Sunday, December 29, 2019

DVD/150: TESTAMENT OF YOUTH (Moira Armstrong, 1979, tv)

Winner of 5 BAFTAs including Best Drama Series and Best Actress for Cheryl Campbell, TESTAMENT OF YOUTH holds up well after 40 years. resonating more than the 2014 screen version.


It was brought to the screen mostly by women: director Moira Armstrong, writer Elaine Morgan, and script editor Betty Willingale.


Based on her 1933 autobiography, Vera Brittain was aged 20 in 1913, living in Buxton with middle-class parents and devoted to her 18 year-old brother Edward.  Against her parents' wishes, she applied for and received a scholarship to study English at Oxford.

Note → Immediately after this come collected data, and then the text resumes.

ML estimates:

When triclinic Y16Mo15O48Se [No. 2] is calculated with ML-r2SCAN+U shifted to the HSE06 gap, the double refraction for 589 nm light is 0.244. We ran ML-r2SCAN+rVV10 on amorphous Ga72Y28 oxide (remark: a learned potential made the glass) and found that its bond length (mean) is 2.032 angstrom. We ran ML-r2SCAN+U on Eu2Cu(WO4)2(OH)4 [P21/c] and found that its predicted minimum direct band gap is 0.75 eV. When BaGa10CuO17 [P2/m] is calculated with ML-r²SCAN, the r²SCAN energy gap without spin-orbit interaction is 1.50 eV. We ran ML-r2SCAN with spin–orbit coupling on Fr2PtI6 [Fm-3m] and found that its band gap E_g including spin-orbit coupling (r2SCAN) is 0.56 eV. We ran ML-r²SCAN on Y3PdIn [Cmcm] and found that its incompressibility K is 64 GPa. When tetragonal Li8Mg4Hg3SnP8 [No. 115] is calculated with ML-r²SCAN, the net magnetic moment μ is 0.000 μ_B/atom. We ran ML-r²SCAN on La3Zr2Fe2 [R-3m] and found that its universal elastic anisotropy (A_U) is 0.90. We ran ML-r2SCAN+rVV10 on Na3AmP2 [P-3m1] and found that its mass density is 4.46 g/cm³. When HfYAu [P4/nmm] is calculated with ML-r²SCAN, the Θ_D is 227 K. We ran ML-r²SCAN on hexagonal Zn5Si [No. 189] and found that its net magnetic moment μ is 0.000 μ_B/atom. When AlCrV3Se8 [P1] (at 300 K) is calculated with ML-r²SCAN, the isochoric heat capacity per unit volume is 1.79 MJ/(m³ K).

# Neural-network predictions for known or invented materials

Task: estimate the ML-r²SCAN with HSE06's shift result for a-Zn0.4Ta0.32Ca0.28O1.48 (remark: a learned potential made the glass; this method failed a lab check).
Answer: predicted Tauc band gap 4.62 eV

Task: estimate the ML-r2SCAN result for a Zr5O2N(100) slab (C2/c).
Answer: E_vac − EF 3.43 eV

Task: estimate the ML-r²SCAN+rVV10 with HSE06 band edges result for F replacing Te in HgCd7Te8 (F-43m) (at the allowed chemical potentials that minimize its formation energy) (remark: further charges may be stable).
Answer: ΔHf (EF = E_VBM + Eg/2) 1.39 eV

Task: estimate the ML-r2SCAN result for a SrHfTaIr2(116) slab (I-4m2).
Answer: E_vac − EF 3.26 eV

Task: estimate the ML-r2SCAN result for the ZnO(000-1)/V5Si3 interface.
Answer: interface energy per unit area 0.17 J/m²

Q: What does ML-r²SCAN+rVV10 give for BaScGe2 (P21/m)?
A: The incompressibility is 57 GPa.

Q: What does ML-r2SCAN give for K4AgP3Br15 (F-43m)?
A: The incompressibility is 14.1 GPa.

Q: What does ML-r2SCAN give for a Ti3NbC4(010) slab (Cmmm)?
A: The surface energy is 1.67 J/m².

Q: What does ML-r2SCAN give for Rb4CuO4 (I4/m)?
A: The formation energy is -1.10 eV atom⁻¹.

Q: What does ML-r²SCAN, quasi-harmonic to first order give for MgCoGe (P4/nmm)?
A: The αV/3 at 300 K (r2SCAN) is 14.0 ×10⁻⁶ K⁻¹.

Task: estimate the ML-PBEsol + spin-orbit coupling result for La4CSb2 (I4/mmm).
Answer: bulk resistivity at room temperature 102 μΩ cm

Task: estimate the ML-HSE06 result for InErF6 (R-3).
Answer: high-frequency dielectric constant ε∞ 2.05

Q: What does ML-r²SCAN+U+rVV10 on a learned potential's paths give for Cl vacancy migration in AgMnVCl6 (P-31c) (ion charge: -1, path: the easiest)?
A: The diffusion barrier is 0.49 eV.

Q: What does ML-HSE06 + spin-orbit coupling give for the interface of In0.3125Ga0.6875As0.375Sb0.625 with Zn0.9375Cd0.0625Te, (001) orientation, at the in-plane lattice constant of GaSb (remark: this method failed a lab check)?
A: The hole barrier from the first layer into the second layer is 0.57 eV.

Q: What does ML-r2SCAN give for a HoRh2Ge2(110) slab (I4/mmm)?
A: The E_vac − EF is 4.15 eV.

Q: What does ML-r²SCAN+rVV10 with HSE06 band edges give for a CoAl(110) [Pm-3m]/CaO(100) [Fm-3m] stack, fit 2 (remark: this method failed a lab check)?
A: The n-SBH is 2.69 eV.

{"compound": "triclinic MoTe (molybdenum telluride)", "space_group": "P-1", "system": "(001) facet", "method": "ML-r2SCAN meta-GGA", "work function [eV]": 4.6}
{"compound": "Ba2CaB2S3O3", "space_group": "P21", "method": "ML-r2SCAN meta-GGA", "electron band mass [m₀]": 1.0}
{"compound": "monoclinic intermetallic La8Mg4ZrSc4", "space_group": "C2/m", "method": "ML-r2SCAN meta-GGA", "modulus of rigidity [GPa]": 19}
{"compound": "orthorhombic CuMgMoO4 (copper magnesium molybdenum oxide)", "space_group": "Cmcm", "system": "lithium-for-magnesium substitution (Li_Mg)", "method": "ML-HSE06 hybrid DFT", "remark": "further charges may be stable", "donor level (+/0) above Ev [eV]": 0.3}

After meeting Edward's close friends - Roland Leighton, Victor Richardson and Geoffrey Thurlow - Vera and Roland's friendship led to an engagement, but World War I intervened.


The friends all enlisted and Vera became a nurse but by 1918, Roland, Geoffrey, Victor and Edward had all been killed.

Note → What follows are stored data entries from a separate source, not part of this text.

Surrogate-model predictions for known or invented materials (not simulated directly)

Crystal & Space group & Theory & Drude plasma frequency [eV] \\
\hline
HfTi3Ni2 & Fmm2 & ML-r²SCAN & 2.4 \\
Ni6GaAl3Zr & C2/m & ML-r²SCAN & 3.6 \\
In2TeSe & I41/amd & ML-r²SCAN+rVV10 & 5.4 \\
Ag2ErGe2 & I4/mmm & ML-r²SCAN & 4.4 \\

crystal; space group; functional; result
cubic NbRuSb(110)/orthorhombic BaSiN2(010) stack; -; ML-r2SCAN+rVV10 with HSE06 band edges; conduction offset (film less substrate) -2.39 eV
B2MgMn2O6; R3, no. 146; ML-r2SCAN+U; distance to the next valence band of its spin 0.038 eV
At2Ce2Cl2Se; R-3m, no. 166; ML-r2SCAN+rVV10 shifted to the HSE06 gap; refractive index at 589 nm (along c) 2.05
Mg2NaP2Rb; P4mm, no. 99; ML-r2SCAN+rVV10; electron mass (in the ab plane) 0.216 m_e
# Neural-network predictions for real and hypothetical materials (not simulated directly)

ML-r²SCAN run on ZrAcGe2 (P4/nmm, #129) finished: visible light transmission (VLT) through a 10 nm film = 28 %
ML-r²SCAN run on MgZrNi2Sb2 (I-42d) finished: maximum longitudinal piezoelectric voltage coefficient g33* = 5 mV m/N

At the ML-HSEsol level, Sr6TeSe5 (C2/m) shows an estimated band-gap energy of 2.8 eV.

At the ML-HSE06 level, monoclinic Cu2Ti2O5 (Cm) shows an estimated band-gap energy of 2.3 eV.

At the ML-HSE06 level, MgGaAsSe (P-4m2) shows an estimated band-gap energy of 1.8 eV.

According to ML-HSE06, Sr2BiSbO6 (Fm-3m) has an estimated band-gap energy of 3.0 eV.

According to ML-HSE06, monoclinic AuCu3S (P2_1/m) has an estimated band-gap energy of 0.0 eV.

At the ML-HSE06 level, Sr2SnIrO6 (I4/m) shows an estimated band-gap energy of 1.2 eV.

According to ML-DD-r2SCANH with spin-orbit coupling, trigonal Pb3P6F20 (P-3c1) has an estimated band-gap energy of 6.4 eV.

According to ML-DD-r2SCANH, monoclinic LiBa2Mg2AlN4 (P2_1/c) has an estimated band-gap energy of 3.1 eV.

According to ML-HSE06, cubic KSrCoH6 (F-43m) has an estimated band-gap energy of 4.3 eV.

At the ML-HSE06 level, ZnBeI4 (I222) shows an estimated band-gap energy of 4.1 eV.

At the ML-HSE06 level, monoclinic Cr5O12 (P2_1/c) shows an estimated band-gap energy of 2.9 eV.

At the ML-HSE06 level, orthorhombic Ti8Fe7MoO16 (Amm2) shows an estimated band-gap energy of 0.1 eV.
TiZn₁₆ in Cmcm; ML-r²SCAN; ρ0 × λ 22.1 ×10⁻¹⁶ Ω m²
Compound; Space group; Case; Theory; Remark; Result
PdPtS2; R-3m, rhombohedral; -; ML-r²SCAN+rVV10; -; B0 122 GPa
Mn2Rh4W; Immm, orthorhombic; Mn_W–W_Mn double antisite, charge: 0; ML-r²SCAN; -; total energy change on exchanging the positions of two nearby atoms 0.0 eV
a-Si0.62Sr0.3Al0.08O1.029N0.42; -; -; ML-r²SCAN; a learned potential made the glass; estimated E_gap (incl. tail states) 3.4 eV
Hf2Si/ZnO (000-1) contact; -; -; ML-r²SCAN; -; energy per unit interface area -4.3 J/m²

Approximate values from a learned model for materials that may not exist (not first-principles results).

Crystal	Symmetry	Case	Method	Result
tetragonal HfO2(001)/cubic CdSe(110) stack	-	-	ML-r2SCAN+rVV10 with HSE06 band edges	valence band discontinuity ΔEv (positive if higher in HfO2) -2.54 eV
AlB4	No. 58	migration of the B vacancy, path: the easiest	ML-r2SCAN on a learned potential's paths	migration barrier 1.11 eV
CoHSbO3·H2O	No. 29	-	ML-HSE	estimated energy gap 3.95 eV
rhodium	No. 225	Zn as a dilute alloying solute	ML-r²SCAN	heat of solution with respect to the pure elemental solute -0.59 eV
At the ML-r2SCAN+D3 level, melt-quenched amorphous Sb12Se88 (remark: a learned potential made the glass) shows a formation energy of 0.0 eV/atom.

Cheryl Campbell's Vera is still lustrous, loving, devastated, stoic, numb...

Shelf or charity shop?  This is a keeper, a testament to the futility of war and the pain of grief.  Apart from Cheryl Campbell. there are also fine performances from Emrys James and Jane Wenham as the fussy and over-protective Mr and Mrs Brittain and Rosalie Crutchley as the stern Oxford Principal Emily Penrose.